Robotic Imitation of Human Actions
Josua Spisak, Matthias Kerzel, Stefan Wermter
TL;DR
This paper tackles cross-body imitation by enabling a robot to imitate a human demonstration from a different perspective using only a single example. It fuses diffusion-based action segmentation with an open-vocabulary object detector to extract temporal and spatial task structure, which is then refined by symbolic planning and executed via inverse kinematics. The approach demonstrates promising accuracy in action segmentation and reasonably robust 3D localization, but faces challenges in object classification and grasp reliability due to occlusions and detector noise. Overall, it shows that rapid, demonstration-driven imitation is feasible in cluttered environments, reducing the need for extensive training data in robotic skill transfer.
Abstract
Imitation can allow us to quickly gain an understanding of a new task. Through a demonstration, we can gain direct knowledge about which actions need to be performed and which goals they have. In this paper, we introduce a new approach to imitation learning that tackles the challenges of a robot imitating a human, such as the change in perspective and body schema. Our approach can use a single human demonstration to abstract information about the demonstrated task, and use that information to generalise and replicate it.

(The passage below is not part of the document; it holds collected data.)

NdYSc2O6 (P4_2/nmc) by ML-r²SCAN => static permittivity 34.5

A fitted model's guesses for materials that may not exist (not calculations).

- Mg (0001) [P6_3/mmc]/BaTiO3 (100) [P4mm]: ML-r²SCAN+rVV10 d_min (film–substrate) 2.05 angstrom
- NbWONI4 (P1), at 300 K: ML-r2SCAN lattice thermal diffusivity α_L 4.3 mm²/s
- Ga9FeSb7Rh14 (I4/m): ML-r2SCAN atomisation energy per atom 4.50 eV per atom
- Sn2TaZr3C2 (P3m1, trigonal): ML-r2SCAN figure of merit ρ_0λ 14.3 ×10⁻¹⁶ Ω m²
- Pnma TiSi(001) on R3m Ga3PO7(11-20): ML-r²SCAN+rVV10 interfacial dipole shift -0.93 eV
- Mn2TmGe2 (001) (I4/mmm, tetragonal): ML-r2SCAN tensile surface stress τ averaged over in-plane directions 0.52 N/m
- In3LaTe4 (R-3m, rhombohedral): ML-r²SCAN+rVV10 C11 61 GPa
- GaPd4Ba2P3 (P-4m2, tetragonal): ML-r2SCAN universal elastic anisotropy index 0.54
- AgMg5Er6 (Immm, orthorhombic): ML-r2SCAN lateral contraction ratio ν 0.268
- Y5As4S (I4/m, tetragonal): ML-r2SCAN minimum plasma frequency 3.41 eV
- NaLuCl4 (Pbcn): ML-r²SCAN+rVV10 estimated slope of E_g versus the natural logarithm of volume 1.45 eV
- Ni2GeTe3 (P-3m1, trigonal): ML-r²SCAN+rVV10 atomisation energy per atom 3.73 eV per atom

# Output of a DFT surrogate (not calculations)

compound  space group  functional  bulk modulus B$_0$ [GPa]
CsTcO2F4  Cm  ML-r²SCAN+rVV10  20.4
Zr3U3Se  Cmm2  ML-r²SCAN  93
Ca$_5$Al$_5$Sb  P$\bar{6}$m2  ML-r²SCAN  45.0
NH$_4$MoO$_3$(IO$_3$)  Pna2$_1$  ML-r²SCAN+U+rVV10  32.6
barium selenite  P2$_1$/m  ML-r²SCAN+rVV10  55
Cs$_3$CoH$_5$  I4/mcm  ML-r²SCAN  13.4
Ni$_4$Pt$_3$  R$\bar{3}$m  ML-r²SCAN  226
LiVAsPO$_7$  P2$_1$  ML-r²SCAN+U  70
SrMg$_3$Zn$_8$Ga$_4$N$_{12}$  P$\bar{1}$  ML-r²SCAN  146
YCa$_3$In$_8$  P3$_2$21  ML-r²SCAN  46.1
La$_2$NbAl$_4$V  I$\bar{4}$m2  ML-r²SCAN  75
K$_2$SO$_4$·H$_2$O  P2$_1$  ML-r²SCAN  27.1
LaMgAu2Sn  Imm2  ML-r²SCAN  80
GaTa3N4  P21  ML-r²SCAN  274
ZnFeOF$_3$  P2$_1$/m  ML-r²SCAN+U  91
MnFePoS  P212121  ML-r²SCAN+rVV10  30.2
Pd$_4$Co$_{15}$  P6$_3$/m  ML-r²SCAN  205
CdB$_2$Sb$_2$O$_7$  R32  ML-r²SCAN+rVV10  99
La$_2$Ni$_4$GaGe$_3$  P$\bar{4}$m2  ML-r²SCAN  118
Sc$_4$C$_2$S  R$\bar{3}$m  ML-r²SCAN+rVV10  97
RuWTe2  Cm  ML-r²SCAN  32.9
Ba2Na2Cr4SnF20  P21/c  ML-r²SCAN+U  50.6
AgHg2GaS4  Pmn21  ML-r²SCAN+D4  62
Lu$_2$O$_2$(O$_2$)  Fmmm  ML-r²SCAN  169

We facilitate this ability by a new integration of two state-of-the-art methods: a diffusion action segmentation model to abstract temporal information from the demonstration and an open vocabulary object detector for spatial information. Furthermore, we refine the abstracted information and use symbolic reasoning to create an action plan utilising inverse kinematics, to allow the robot to imitate the demonstrated action.